Reed's "New Age" is typical of Amos' attention to emotional detail. The Velvet Underground's 1970 recording on Loaded was a tale of quick sex and faded glamour, Reed's rewrite of Sunset Boulevard for the Andy Warhol crowd ("You're over the hill right now/And you're looking for love"). Amos, however, turns to an earlier draft that Reed performed live with the VU in 1969, a first-person moan of a soul gorged with lust but racked with need. Scarring the heavy sigh of her electric piano with sneering-fuzz guitar, Amos boosts Reed's monotonic empathy ("Waiting for the phone to ring/Lipstick on my neck and shoulder") with the lived-in aroma of damp bedsheets and stubbed-out cigarettes. She also pulls "I'm Not in Love" out from under British ironists 10cc -- stripping their 1975 hit of its art-pop gleam, dragging the denial inside into the open -- and plugs Neil Young's "Heart of Gold" into a guitar-army squall cribbed from the Stooges' "I Wanna Be Your Dog," connecting the twin electricities of pure devotion and animal sex.

Amos can misread the point of a song's original arrangement. The Boomtown Rats' 1979 single "I Don't Like Mondays" was at once florid and chilling, arch pop journalism about a real-life tragedy: a teenage girl turned sniper. Amos' naked piano and the girlish hurt in her voice soften the horror, reducing the killing to candied tragedy. She replaces the beastly guitars in Slayer's "Raining Blood" with sepulchral piano but wails like she can't make up her mind whether she wants to be Laura Nyro or Diamanda Galas.

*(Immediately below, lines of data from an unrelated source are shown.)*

Calculated properties

* WMoSi4 [Cmmm, No. 65], (100) facet, 9.0 Å film: SCAN (remark: doubtful: it includes the strain energy of another functional's geometry) surface energy 2.46 J/m2
* MoTaN2 [P-3m1, No. 164], neutral Mo vacancy (V_Mo), 36-atom cell, from the pure elements: GGA-PBE defect formation energy 0.90 eV
* Na2RbBO3 [Pmmn, No. 59], Ge substitutional on B (Ge_B), 1 in 4: GGA-PBEsol net spin moment of the cell 1 μB, largest spin moment on one atom 0.122 μB
* Al2NiNb [I-4m2, No. 119], Hg substitutional on Al (Hg_Al) (site 1 of 2), 1 in 18: r²SCAN (remark: doubtful: it includes the strain energy of another functional's geometry) substitution energy 1.80 eV
* VTiSi2 [Immm, No. 71], (100) facet, 6.8 Å film: r²SCAN work function 4.03 eV
* BiSbSeTe2 [C2/m], sheet, 2 layers: PBE0@PBE theoretical smallest direct gap 1.230 eV
* hcp Zn: GGA-PBEsol density of states within about 0.4 eV of the Fermi level 0.213 states/eV per atom
* SnZnS3 [R3c, No. 161]: PBE+D3(BJ) volume 20.0 Å³/atom
* Co, (111) surface slab, about 8 Å thick, with Ru for the outermost Co: LDA net moment 0.55 μB/atom
* epsilon-FeSi-type NiSi, (001) facet, 8.9 Å film: r2SCAN+rVV10 density of states within about 0.2 eV of the Fermi level 0.284 states/eV per atom
* Pt3Zn3Al2 [Pm], Si substituting for Al (12-fold site), 1 in 8: r²SCAN lattice constant a 5.325 Å, lattice constant b 4.070 Å, lattice constant c 5.349 Å, mean distance from the doped site to its 12 nearest neighbours 2.731 Å, change in volume per atom -0.002 %
* Ba2ZrTiO6 [Fm-3m], Hf substituting for Zr, 1 in 4: r²SCAN (remark: doubtful) substitution energy -0.46 eV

But Amos always shoots bravely, if not wisely, and it is all worthwhile just for "97' Bonnie and Clyde," in which Amos turns Eminem's wife-killing fantasy inside out: speaking in the afterlife whisper of the dead woman in the trunk of the car, comforting her baby daughter in the moments before her body is thrown into the water. "No more fighting with Dad, no more restraining order," she coos with relief, intoning the hook from the Eminem track -- the chorus of Bill Withers and Grover Washington Jr.'s "Just the Two of Us" -- in her own piercing falsetto, a liberated spirit soaring in love and anguish. Eminem may get the royalties, but he no longer owns the song. (DAVID FRICKE)

Live V (Radioactive)

Talk about miracles: Live, once unremittingly serious purveyors of three-chord diatribes of spiritual longing, have finally lightened up. On the lilting confessional ballad "Call Me a Fool," vocalist Ed Kowalczyk shares what he learned on what was apparently a long search: "I can't believe I finally found the key, the door, the trick/It was all in my mind/Now I'm one with the fools of love." Happy to be counted among the fools, Kowalczyk doesn't lampoon enlightenment on this hard-grinding hip-hop-tinged album, his group's fifth effort. But he's far less haughty about holiness than he was circa Secret Samadhi in 1997. Now he peddles the enlightened life with tongue in cheek and makes fun of a rival with sexual double-entendres on "Deep Enough." Kowalczyk may have filtered some of the bluster from his lyrics, but he has wisely left the jagged edges in his music. Whether stomping through a mean rock grind ("Simple Creed") or evoking a more reflective mood (the Glen Ballard-produced "Forever May Not Be Long Enough"), Live don't hit you over the head as much, but they're still a band of true believers, more interested in rousing people awake than merely entertaining them. (TOM MOON)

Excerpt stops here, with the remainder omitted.